The MortgageBankers Association Index
One of the indexes that housing market analysts keep a close eye on is the Mortgage Bankers Association index of applications, this index dropped a further 19 percent down to 444.8 by June 26, a drop of more than a hundred points from the previous week. The refinancing gauge of the Mortgage Bankers Association fared even worse with a 30% drop to the lowest level in 7 months.
Unemployment levels
Unemployment has hit a record high that has not been experienced since 1983. Unemployment and the fear of unemployment has further slowed down the effects of revival packages from the government as buyers are scared to commit to further spending when they feel their source of income is in danger. This is accentuated by the fact that prices don’t seem to have stop dropping making it a rather difficult market for buyers to assess if they are getting a good deal or not on the property they want to purchase.
Mortgage rates
One of the measures governments, United States included, have carried out to massage the housing and credit industries back into action is to keep interest rates low as an incentive for buyers and investors to borrow cash. This had substantial results, especially in countries like Australia where the crises did not hit quite so hard causing an actual shortage in cash to lend, causing banks to search for money to feed demand. In the United States low interest rates has encouraged and allowed some to refinance their how to either save it or reap substantial savings when refinancing at a lower interest rate.

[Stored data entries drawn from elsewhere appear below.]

Relaxed structures from a DFT study of a free-standing (011) film of 8 cation layers cut from polar orthorhombic (Pca21) HfO2; polar axis c, with 2 × (O replaced by 2 F) on each face per 37 Å² cell

They can include metastable forms, forms that only their symmetry keeps from distorting, and reference structures, such as a clean host or a free molecule. Many lattices were held, and may come from another functional. Learned potentials proposed many of the starting structures, and made any amorphous part.

A film (8 F, 16 Hf and 28 O atoms), relaxed in r2SCAN+rVV10:
52
Lattice="5.2247 0 0 0 7.1084 0 0 0 30.1" pbc="T T F"
F 5.2 3.503 7.031
F 4.872 6.704 7.017
F 3.956 1.704 8.561
Hf 0.193 0.042 8.767
O 1.352 1.71 8.757
Hf 0.217 3.422 8.901
O 1.025 5.289 9.038
F 3.622 4.543 9.057
O 3.985 6.916 10.218
Hf 2.774 1.672 10.394
O 1.379 0.093 10.65
Hf 2.444 5.403 10.606
O 4.499 2.783 10.69
O 1.753 3.41 10.749
O 3.82 5.104 12.11
Hf 5.054 7.011 12.243
O 3.3 1.076 12.344
O 1.208 5.364 12.314
Hf 0.154 3.537 12.408
O 0.741 1.583 12.825
O 4.061 3.321 13.935
O 1.465 3.592 14.097
Hf 2.806 5.191 14.074
O 4.541 6.432 14.138
Hf 2.479 1.745 14.153
O 1.899 6.894 14.571
O 3.818 1.531 15.709
O 1.213 1.808 15.893
Hf 5.08 3.404 15.889
Hf 0.181 7.081 15.923
O 3.35 4.645 15.958
O 0.773 5.119 16.332
O 4.054 6.843 17.463
Hf 2.794 1.625 17.63
O 1.419 0.023 17.694
O 4.519 2.858 17.755
Hf 2.461 5.281 17.761
O 1.874 3.325 18.128
O 3.828 5.105 19.294
Hf 5.083 6.941 19.337
O 3.356 1.03 19.495
O 1.184 5.333 19.483
Hf 0.14 3.496 19.607
O 0.757 1.529 19.913
O 3.904 3.223 20.977
Hf 2.45 1.79 21.236
Hf 2.8 4.998 21.239
O 1.406 3.54 21.277
F 4.5 6.449 21.251
F 1.903 6.855 21.442
F 2.839 1.551 23.065
F 3.137 4.971 23.083

A film (8 F, 16 Hf and 28 O atoms), relaxed in r2SCAN+rVV10:
52
Lattice="5.2247 0 0 0 7.1084 0 0 0 30" pbc="T T F"
F 5.198 3.493 7.021
F 4.834 6.704 7.024
F 3.943 1.706 8.564
Hf 0.179 0.037 8.768
O 1.339 1.703 8.761
Hf 0.209 3.416 8.892
F 3.618 4.553 9.039
O 1.019 5.286 9.025
O 3.98 6.919 10.222
Hf 2.762 1.666 10.406
Hf 2.439 5.401 10.585
O 1.375 0.083 10.65
O 4.48 2.797 10.684
O 1.74 3.41 10.735
O 3.811 5.109 12.103
O 1.201 5.348 12.299
Hf 5.056 7.019 12.268
O 3.296 1.074 12.354
Hf 0.143 3.534 12.391
O 0.741 1.605 12.799
O 4.025 3.305 13.923
Hf 2.779 5.218 14.016
O 1.448 3.596 14.113
O 4.513 6.447 14.144
Hf 2.456 1.717 14.188
O 1.811 6.884 14.492
O 3.757 1.456 15.756
Hf 5.072 3.382 15.789
O 1.154 1.793 15.898
O 3.391 4.777 15.916
Hf 0.182 7.031 15.987
O 0.751 5.064 16.345
O 1.755 6.994 17.378
O 4.45 2.94 17.638
Hf 2.567 5.203 17.704
Hf 2.788 1.609 17.784
O 4.242 6.977 17.772
O 1.793 3.364 18.09
O 3.924 4.898 19.291
O 1.198 1.277 19.374
Hf 0.17 3.286 19.46
O 1.251 5.364 19.643
O 3.844 1.732 19.714
Hf 5.027 6.852 19.657
O 1.606 3.177 20.992
O 3.539 6.727 21.03
Hf 2.444 1.35 21.239
Hf 2.686 4.869 21.169
F 4.35 3.721 21.41
F 0.849 0.122 21.579
F 3.045 1.78 22.979
F 2.222 5.222 22.966

A film (8 F, 16 Hf and 28 O atoms), relaxed in r2SCAN+rVV10:
52
Lattice="5.2247 0 0 0 7.1084 0 0 0 30" pbc="T T F"
F 5.214 3.491 6.987
F 4.857 6.69 6.989
F 3.964 1.695 8.524
Hf 0.201 0.031 8.732
O 1.36 1.699 8.717
Hf 0.229 3.413 8.858
F 3.636 4.544 9.008
O 1.038 5.28 8.992
O 4 6.909 10.187
Hf 2.782 1.662 10.356
O 1.397 0.08 10.61
O 4.503 2.786 10.645
Hf 2.457 5.394 10.556
O 1.76 3.402 10.699
O 3.822 5.095 12.075
Hf 5.069 7.006 12.222
O 3.317 1.08 12.308
O 1.21 5.346 12.262
Hf 0.16 3.526 12.357
O 0.761 1.587 12.761
O 4.068 3.299 13.902
Hf 2.797 5.206 14.008
Hf 2.477 1.717 14.116
O 1.481 3.574 14.05
O 4.537 6.446 14.102
O 1.868 6.895 14.476
O 3.802 1.485 15.717
Hf 5.087 3.401 15.79
O 1.174 1.793 15.864
O 3.406 4.742 15.879
Hf 0.189 7.011 15.951
O 0.845 5.063 16.231
O 1.642 7.038 17.477
Hf 2.76 1.61 17.57
O 4.225 6.772 17.609
O 4.364 3.076 17.673
Hf 2.534 5.219 17.7
O 1.788 3.311 18.046
O 1.022 5.311 19.264
O 3.311 1.122 19.446
Hf 0.08 3.501 19.444
O 0.703 1.568 19.607
O 3.672 5.087 19.564
Hf 4.992 6.928 19.643
F 3.949 3 21.018
Hf 2.241 1.596 21.144
O 1.387 3.485 21.094
Hf 2.405 5.212 21.225
O 1.267 6.854 21.232
F 3.879 6.885 21.413
F 2.533 1.583 23.013
F 3.024 4.896 22.973

Relaxed structures from a DFT study of interstitial H near the interface of SiO2 on Si(111)

They can include metastable forms and reference structures, such as a clean host or a free molecule. Learned potentials proposed many of the starting structures, and made any amorphous part.

A periodic cell (H7O85Si182, net moment 1 μB), relaxed in r2SCAN:
274
Lattice="11.5491 0 0 0 13.3358 0 -0.2515 0.7446 30.4363" pbc="T T T"
Si 7.6 0.198 0.641
Si 9.436 3.644 0.555
Si 11.383 0.2 0.675
Si 2.288 3.663 0.656
Si 0.026 6.898 0.722
Si 3.796 6.994 0.738
Si 9.555 10.223 0.67
Si 1.835 10.272 0.708
Si 5.608 10.348 0.684
Si 3.767 0.378 0.762
Si 5.665 3.597 0.815
Si 7.609 6.843 0.846
H 0.855 3.115 1.082
Si 7.609 2.451 1.411
Si 7.566 9.148 1.351
Si 1.832 12.518 1.42
Si 1.941 5.824 1.504
Si 9.609 5.808 1.483
Si 11.479 9.13 1.484
Si 3.756 9.196 1.523
Si 9.496 12.423 1.485
Si 5.664 12.529 1.5
Si 11.081 2.309 1.572
Si 5.657 5.813 1.585
Si 3.872 2.458 1.776
Si 7.618 2.468 3.8
Si 9.571 5.796 3.839
Si 11.463 9.131 3.836
Si 7.601 9.15 3.753
Si 1.83 12.489 3.8
Si 9.528 12.467 3.838
Si 11.419 2.469 3.891
Si 1.869 5.769 3.863
Si 5.677 5.82 3.917
Si 3.764 9.151 3.868
Si 5.676 12.495 3.858
Si 3.766 2.487 4.061
Si 9.508 1.346 4.644
Si 7.629 4.691 4.605
Si 11.477 4.695 4.645
Si 1.839 8.013 4.611
Si 9.521 8.035 4.592
Si 5.7 8.054 4.632
Si 3.746 11.38 4.631
Si 7.603 11.352 4.607
Si 11.462 11.36 4.605
Si 1.808 1.345 4.659
Si 5.72 1.359 4.683
Si 3.774 4.719 4.733
Si 1.82 1.346 7.02
Si 9.527 1.348 7.002
Si 5.714 1.351 7.028
Si 7.633 4.697 6.967
Si 11.477 4.692 6.997
Si 1.846 8.017 6.969
Si 5.703 8.043 6.99
Si 9.536 8.03 6.968
Si 7.617 11.349 6.972
Si 3.758 11.37 6.995
Si 11.463 11.359 6.967
Si 3.773 4.703 7.06
Si 7.62 0.219 7.794
Si 11.443 0.23 7.795
Si 3.766 0.251 7.795
Si 1.839 3.575 7.791
Si 5.719 3.585 7.773
Si 9.545 3.581 7.759
Si 3.775 6.933 7.783
Si 7.618 6.918 7.775
Si 11.468 6.921 7.76
Si 1.829 10.239 7.753
Si 9.544 10.249 7.767
Si 5.69 10.261 7.777
Si 1.849 3.58 10.14
Si 5.731 3.584 10.118
Si 9.552 3.588 10.109
Si -0.061 6.922 10.123
Si 3.781 6.921 10.13
Si 7.624 6.921 10.143
Si 1.83 10.232 10.11
Si 5.702 10.258 10.137
Si 9.554 10.253 10.137
Si 7.624 13.562 10.141
Si 3.775 0.252 10.163
Si 11.449 13.567 10.154
Si -0.09 2.468 10.897
Si 3.798 2.502 10.9
Si 7.646 2.452 10.897
Si 1.862 5.803 10.921
Si 5.692 5.795 10.921
Si 9.563 5.814 10.891
Si 3.764 9.144 10.89
Si 7.631 9.152 10.926
Si 1.836 12.446 10.896
Si -0.088 9.129 10.951
Si 5.701 12.469 10.952
Si 9.525 12.463 10.973
Si 7.666 2.449 13.245
Si -0.078 2.472 13.242
Si 3.819 2.529 13.248
Si 9.586 5.818 13.239
Si 3.765 9.143 13.231
Si 1.833 12.43 13.242
Si 1.881 5.804 13.285
Si 5.691 5.785 13.283
Si -0.095 9.12 13.331
Si 7.641 9.157 13.29
Si 5.707 12.471 13.319
Si 9.505 12.472 13.35
Si 1.888 1.357 13.859
Si 7.667 4.683 13.946
Si 5.718 1.39 14.033
Si -0.052 4.69 14.035
Si 5.697 8.033 13.963
Si 3.767 11.345 14.043
Si 9.575 1.374 14.129
Si 1.869 8.023 14.066
Si 9.514 7.999 14.136
Si -0.117 11.358 14.083
Si 3.772 4.715 14.197
Si 7.592 11.341 14.21
Si 1.933 1.336 16.144
Si 7.7 4.65 16.26
Si 5.696 8.035 16.281
Si 5.719 1.403 16.376
Si -0.015 4.705 16.385
Si 1.887 8.029 16.423
Si 3.743 11.334 16.391
Si 11.38 11.353 16.442
Si 9.61 1.399 16.523
Si 9.482 7.934 16.53
Si 3.777 4.724 16.646
Si 7.557 11.322 16.638
Si 3.804 13.575 17.049
Si 1.77 10.267 17.118
Si 0.071 13.613 17.085
Si 1.817 3.444 17.167
Si 5.807 3.632 17.17
Si 7.456 6.783 17.167
Si -0.036 6.921 17.183
Si 7.612 13.64 17.187
Si 9.621 3.67 17.254
Si 3.857 7.042 17.326
Si 5.561 10.148 17.296
Si 9.502 10.145 17.324
H 3.76 13.61 18.529
O 1.522 2.993 18.747
O 6.928 6.465 18.725
O 0.539 13.784 18.67
O 7.428 0.544 18.813
O 6.155 3.866 18.779
O 1.647 10.309 18.752
O 9.737 3.903 18.895
O 4.138 7.434 18.932
O 5.242 9.846 18.911
O 9.584 9.901 18.971
Si 0.162 6.825 19.513
Si 1.196 1.631 19.566
Si 6.572 5.168 19.66
H 1.199 5.839 19.897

The drop in interest rates reached record lows of 4.25% for 30 year fixed interest loans creating a window of opportunity for large savings. However interest rates are now rising which seems like a rather bad move when the market seems to not have reached rock bottom yet.
An interesting index that also puts a somber shadow on the current housing market is the percentage of people who are planning to buy a house in the short term. A recent poll indicated that only 2.7% (a slight drop from 2.8%) are planning to buy a house soon.
Foreclosures
All of this occurs with a very large and sharp Damocles hanging over our heads, foreclosures. Some analysts predict 7 million foreclosures this year and next, 4.5 million of them as distress foreclosures. If the government can’t turn around the current trend these foreclosures would drag the prices of homes further which by itself would be enough to nullify any measures the government tries to carry out.